Does all this matter? Not much. The least-balanced and most intemperate voices always make the loudest noise. The vast majority of enthusiasts for The Dark Knight (or Spider-Man or Harry Potter) are still capable of holding civil conversations with those who think differently. Critics will surely hold their nerve and remember that any decent review should contain a brief outline of the plot. But many once-useful outlets for reasoned discussion have been overwhelmed by anonymous fanatics who regard dissent from their orthodoxy as a cause for public immolation. The bullies too often boss the playground.
As I write, the early reviews of The Dark Knight Returns are coming in. Within a few hours of the first negative notice arriving – from brave Marshall Fine at Hollywood Fine – its corner of Rotten Tomatoes was submerged by more than 700 comments from people who hadn’t yet seen the film. Elsewhere on the site, every second critic is accused of unveiling spoilers.

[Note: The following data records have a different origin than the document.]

- rhombohedral EuCdC2O6 [R-3]: r²SCAN (remark: the magnetic order is undecided) largest atomic moment 6.75 μB, magnetisation 0.64 T, size of the spin polarisation at Fermi level 73 %, lead of parallel spins over the best other order -1 meV per magnetic atom
- orthorhombic dicalcium manganate (Ca2MnO4) [Cmce]: r²SCAN largest atomic moment 2.38 μB, magnetisation 0.00 T, lead of parallel spins over the best other order -48 meV per magnetic atom [observed: Ca2MnO4 (K2NiF4 type): ordered moment = 2 μB (for Mn, neutron diffraction)]
- FeSiO4 [I-4]: r²SCAN+U largest atomic moment 3.17 μB, magnetisation 0.00 T, lead of parallel spins over the best other order -8 meV per magnetic atom
- triclinic Fe3LiO5 [P1]: r²SCAN largest atomic moment 3.49 μB, magnetisation 0.00 T, lead of parallel spins over the best other order -456 meV per magnetic atom
- orthorhombic FeK2O3 [Cmcm]: r²SCAN (remark: the magnetic order is undecided) largest atomic moment 2.88 μB, magnetisation 0.00 T, lead of parallel spins over the best other order -1 meV per magnetic atom
- CmPt [Cmcm]: r²SCAN largest atomic moment 6.80 μB, magnetisation 0.00 T, size of the spin polarisation at Fermi level 0.0 %, lead of parallel spins over the best other order -10 meV per magnetic atom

Most of the comments beneath Mr Fine’s review were, however, encouragingly sane. “Giving negative reviews to fanboy films is worth it just for the hyperdefensiveness from fans who haven’t even seen the film yet,” the wise Alessandro C notes. Goodness me. Have we moved on?
As if. Then Christy Lemire, writing for Associated Press, popped up with a mildly negative notice. The pack moved away from Fine and began hacking hunks out of the “stupid woman”. By Tuesday morning, Rotten Tomatoes had suspended all comments on reviews of The Dark Knight Rises. Nice work, hyper-fans.